Only one stretch of the data is wanted: the line containing "[MVS] W3InO9 in", the line containing "With r²SCAN+U, we", and every line between them, copied exactly.

%%

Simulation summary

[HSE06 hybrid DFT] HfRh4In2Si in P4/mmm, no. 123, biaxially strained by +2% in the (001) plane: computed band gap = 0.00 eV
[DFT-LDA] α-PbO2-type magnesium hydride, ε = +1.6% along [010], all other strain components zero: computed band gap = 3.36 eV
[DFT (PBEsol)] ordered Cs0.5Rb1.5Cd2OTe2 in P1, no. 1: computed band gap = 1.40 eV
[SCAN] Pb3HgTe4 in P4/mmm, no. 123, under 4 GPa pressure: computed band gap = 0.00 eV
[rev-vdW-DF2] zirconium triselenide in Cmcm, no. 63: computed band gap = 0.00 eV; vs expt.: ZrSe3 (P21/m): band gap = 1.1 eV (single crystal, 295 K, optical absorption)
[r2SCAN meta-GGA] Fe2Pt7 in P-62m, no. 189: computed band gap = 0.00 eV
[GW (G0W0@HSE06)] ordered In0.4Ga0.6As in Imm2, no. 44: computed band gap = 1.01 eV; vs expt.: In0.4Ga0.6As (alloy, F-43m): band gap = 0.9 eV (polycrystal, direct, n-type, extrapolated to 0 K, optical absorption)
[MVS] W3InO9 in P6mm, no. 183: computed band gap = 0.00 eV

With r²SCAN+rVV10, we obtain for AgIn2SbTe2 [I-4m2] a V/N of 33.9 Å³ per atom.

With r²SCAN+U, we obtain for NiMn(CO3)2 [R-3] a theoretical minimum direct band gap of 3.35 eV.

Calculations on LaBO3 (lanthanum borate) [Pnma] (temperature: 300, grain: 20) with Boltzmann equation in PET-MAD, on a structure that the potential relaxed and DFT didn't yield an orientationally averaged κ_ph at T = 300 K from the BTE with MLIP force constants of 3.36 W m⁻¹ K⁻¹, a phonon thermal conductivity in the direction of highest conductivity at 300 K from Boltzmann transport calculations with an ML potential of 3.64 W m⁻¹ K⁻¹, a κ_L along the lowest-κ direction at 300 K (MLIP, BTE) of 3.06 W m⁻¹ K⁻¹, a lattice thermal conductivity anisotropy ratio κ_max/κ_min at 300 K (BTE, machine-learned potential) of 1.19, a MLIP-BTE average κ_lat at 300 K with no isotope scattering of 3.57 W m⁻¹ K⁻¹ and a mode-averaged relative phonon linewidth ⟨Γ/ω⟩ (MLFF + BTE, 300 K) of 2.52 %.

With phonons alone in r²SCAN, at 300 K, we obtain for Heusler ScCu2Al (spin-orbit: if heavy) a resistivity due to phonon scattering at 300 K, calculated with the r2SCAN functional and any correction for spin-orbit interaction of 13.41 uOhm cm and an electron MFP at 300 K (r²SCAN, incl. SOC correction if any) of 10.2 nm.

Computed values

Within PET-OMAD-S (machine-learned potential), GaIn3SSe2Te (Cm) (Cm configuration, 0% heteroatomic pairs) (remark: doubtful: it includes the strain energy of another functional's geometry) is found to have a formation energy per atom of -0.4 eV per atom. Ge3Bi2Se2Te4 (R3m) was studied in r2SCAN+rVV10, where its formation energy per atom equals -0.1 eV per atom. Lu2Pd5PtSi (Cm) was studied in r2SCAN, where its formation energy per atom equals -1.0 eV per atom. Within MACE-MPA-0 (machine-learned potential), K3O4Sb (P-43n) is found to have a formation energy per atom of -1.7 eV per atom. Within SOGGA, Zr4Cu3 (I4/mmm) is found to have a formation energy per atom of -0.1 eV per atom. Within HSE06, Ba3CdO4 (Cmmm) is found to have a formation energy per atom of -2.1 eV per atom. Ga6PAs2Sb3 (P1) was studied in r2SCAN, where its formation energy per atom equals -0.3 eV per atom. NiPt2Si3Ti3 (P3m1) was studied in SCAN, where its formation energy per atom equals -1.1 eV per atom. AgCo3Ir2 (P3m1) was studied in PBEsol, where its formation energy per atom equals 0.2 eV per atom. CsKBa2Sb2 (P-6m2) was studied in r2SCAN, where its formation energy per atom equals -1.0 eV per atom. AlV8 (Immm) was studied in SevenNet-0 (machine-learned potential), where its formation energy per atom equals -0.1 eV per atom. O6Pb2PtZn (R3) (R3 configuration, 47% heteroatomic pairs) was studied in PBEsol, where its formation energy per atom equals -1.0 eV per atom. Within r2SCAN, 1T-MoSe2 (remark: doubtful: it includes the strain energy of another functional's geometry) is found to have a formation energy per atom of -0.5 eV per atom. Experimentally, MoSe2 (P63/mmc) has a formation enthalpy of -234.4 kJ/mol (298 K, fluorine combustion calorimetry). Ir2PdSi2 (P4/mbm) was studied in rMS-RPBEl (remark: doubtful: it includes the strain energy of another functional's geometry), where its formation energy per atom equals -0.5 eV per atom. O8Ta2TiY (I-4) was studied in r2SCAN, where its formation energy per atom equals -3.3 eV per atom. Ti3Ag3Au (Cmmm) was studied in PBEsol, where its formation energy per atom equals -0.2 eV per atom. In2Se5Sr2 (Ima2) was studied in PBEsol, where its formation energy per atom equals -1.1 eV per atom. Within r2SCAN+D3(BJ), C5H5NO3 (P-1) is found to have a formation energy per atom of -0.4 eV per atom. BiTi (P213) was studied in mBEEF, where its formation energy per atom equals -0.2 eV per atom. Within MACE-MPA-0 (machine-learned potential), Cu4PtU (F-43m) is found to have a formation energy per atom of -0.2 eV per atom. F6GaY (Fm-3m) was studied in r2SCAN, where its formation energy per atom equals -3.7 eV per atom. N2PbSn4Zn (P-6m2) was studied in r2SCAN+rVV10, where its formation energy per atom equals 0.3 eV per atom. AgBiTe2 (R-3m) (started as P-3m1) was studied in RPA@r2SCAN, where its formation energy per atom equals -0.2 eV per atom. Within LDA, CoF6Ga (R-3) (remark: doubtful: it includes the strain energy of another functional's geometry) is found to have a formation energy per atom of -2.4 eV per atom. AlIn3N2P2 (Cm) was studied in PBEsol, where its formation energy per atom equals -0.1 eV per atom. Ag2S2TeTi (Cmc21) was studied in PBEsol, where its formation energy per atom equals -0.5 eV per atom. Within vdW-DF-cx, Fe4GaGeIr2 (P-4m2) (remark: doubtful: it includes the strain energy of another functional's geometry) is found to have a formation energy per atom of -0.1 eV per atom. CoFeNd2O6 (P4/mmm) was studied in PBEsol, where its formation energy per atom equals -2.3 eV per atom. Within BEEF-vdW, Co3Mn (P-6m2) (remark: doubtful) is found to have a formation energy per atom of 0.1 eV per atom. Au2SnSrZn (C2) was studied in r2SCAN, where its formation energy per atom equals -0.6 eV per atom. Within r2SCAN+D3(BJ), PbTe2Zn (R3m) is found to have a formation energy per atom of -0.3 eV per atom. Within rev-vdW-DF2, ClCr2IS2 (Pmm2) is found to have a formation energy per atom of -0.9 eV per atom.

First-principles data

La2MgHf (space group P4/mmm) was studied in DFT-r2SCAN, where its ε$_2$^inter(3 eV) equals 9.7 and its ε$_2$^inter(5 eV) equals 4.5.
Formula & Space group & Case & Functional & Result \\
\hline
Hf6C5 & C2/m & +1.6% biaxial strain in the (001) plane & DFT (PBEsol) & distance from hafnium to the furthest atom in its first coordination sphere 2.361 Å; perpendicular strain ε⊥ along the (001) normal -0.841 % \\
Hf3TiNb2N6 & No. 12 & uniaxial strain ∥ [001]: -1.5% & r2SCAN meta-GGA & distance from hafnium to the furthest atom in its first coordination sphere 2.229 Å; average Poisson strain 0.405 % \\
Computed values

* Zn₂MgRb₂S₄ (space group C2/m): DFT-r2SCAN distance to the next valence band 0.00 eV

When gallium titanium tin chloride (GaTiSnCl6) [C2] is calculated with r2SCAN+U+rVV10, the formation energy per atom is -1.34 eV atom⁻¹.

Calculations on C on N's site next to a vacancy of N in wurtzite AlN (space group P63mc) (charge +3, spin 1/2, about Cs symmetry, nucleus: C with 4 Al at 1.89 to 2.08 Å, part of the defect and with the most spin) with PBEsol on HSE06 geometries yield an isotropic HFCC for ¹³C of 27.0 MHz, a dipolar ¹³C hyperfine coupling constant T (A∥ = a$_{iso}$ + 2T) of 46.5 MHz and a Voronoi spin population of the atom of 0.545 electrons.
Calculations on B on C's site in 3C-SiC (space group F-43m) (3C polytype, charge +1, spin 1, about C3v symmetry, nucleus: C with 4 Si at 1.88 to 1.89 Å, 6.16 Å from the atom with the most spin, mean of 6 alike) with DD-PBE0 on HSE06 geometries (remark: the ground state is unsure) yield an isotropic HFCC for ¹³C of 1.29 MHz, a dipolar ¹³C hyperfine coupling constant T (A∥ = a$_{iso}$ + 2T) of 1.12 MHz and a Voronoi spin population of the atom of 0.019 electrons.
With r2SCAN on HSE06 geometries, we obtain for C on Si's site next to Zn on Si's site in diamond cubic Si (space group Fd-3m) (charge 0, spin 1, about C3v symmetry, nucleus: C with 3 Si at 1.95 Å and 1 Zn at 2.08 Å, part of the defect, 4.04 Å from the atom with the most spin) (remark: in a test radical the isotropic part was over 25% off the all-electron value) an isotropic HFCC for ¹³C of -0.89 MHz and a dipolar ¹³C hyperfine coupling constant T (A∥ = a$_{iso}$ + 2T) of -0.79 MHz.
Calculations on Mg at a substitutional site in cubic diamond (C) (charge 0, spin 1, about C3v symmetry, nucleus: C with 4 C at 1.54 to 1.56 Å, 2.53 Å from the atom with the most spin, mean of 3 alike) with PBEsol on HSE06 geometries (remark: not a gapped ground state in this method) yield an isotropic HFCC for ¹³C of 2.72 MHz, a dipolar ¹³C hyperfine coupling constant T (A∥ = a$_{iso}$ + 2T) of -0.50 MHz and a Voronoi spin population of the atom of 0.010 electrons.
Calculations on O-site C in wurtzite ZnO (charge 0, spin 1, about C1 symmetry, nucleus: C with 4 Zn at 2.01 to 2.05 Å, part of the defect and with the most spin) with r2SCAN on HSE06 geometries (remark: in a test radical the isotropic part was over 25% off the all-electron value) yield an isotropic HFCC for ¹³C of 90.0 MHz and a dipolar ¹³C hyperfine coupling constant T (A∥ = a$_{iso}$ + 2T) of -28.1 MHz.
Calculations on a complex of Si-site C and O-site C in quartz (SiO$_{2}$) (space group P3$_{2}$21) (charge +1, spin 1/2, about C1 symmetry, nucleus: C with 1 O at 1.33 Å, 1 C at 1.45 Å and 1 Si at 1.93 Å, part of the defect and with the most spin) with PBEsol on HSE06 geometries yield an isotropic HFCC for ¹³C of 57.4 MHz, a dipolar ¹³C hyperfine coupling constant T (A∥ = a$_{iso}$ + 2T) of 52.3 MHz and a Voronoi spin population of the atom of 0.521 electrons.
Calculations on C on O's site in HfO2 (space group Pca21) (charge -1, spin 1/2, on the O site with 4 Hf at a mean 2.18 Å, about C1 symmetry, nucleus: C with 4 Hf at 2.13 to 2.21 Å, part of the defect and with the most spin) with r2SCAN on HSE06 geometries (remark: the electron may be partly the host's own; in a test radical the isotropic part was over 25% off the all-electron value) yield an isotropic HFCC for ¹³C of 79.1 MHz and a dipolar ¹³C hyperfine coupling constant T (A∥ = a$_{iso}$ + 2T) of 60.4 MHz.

%%

REPLY –
[MVS] W3InO9 in P6mm, no. 183: computed band gap = 0.00 eV

With r²SCAN+rVV10, we obtain for AgIn2SbTe2 [I-4m2] a V/N of 33.9 Å³ per atom.

With r²SCAN+U, we obtain for NiMn(CO3)2 [R-3] a theoretical minimum direct band gap of 3.35 eV.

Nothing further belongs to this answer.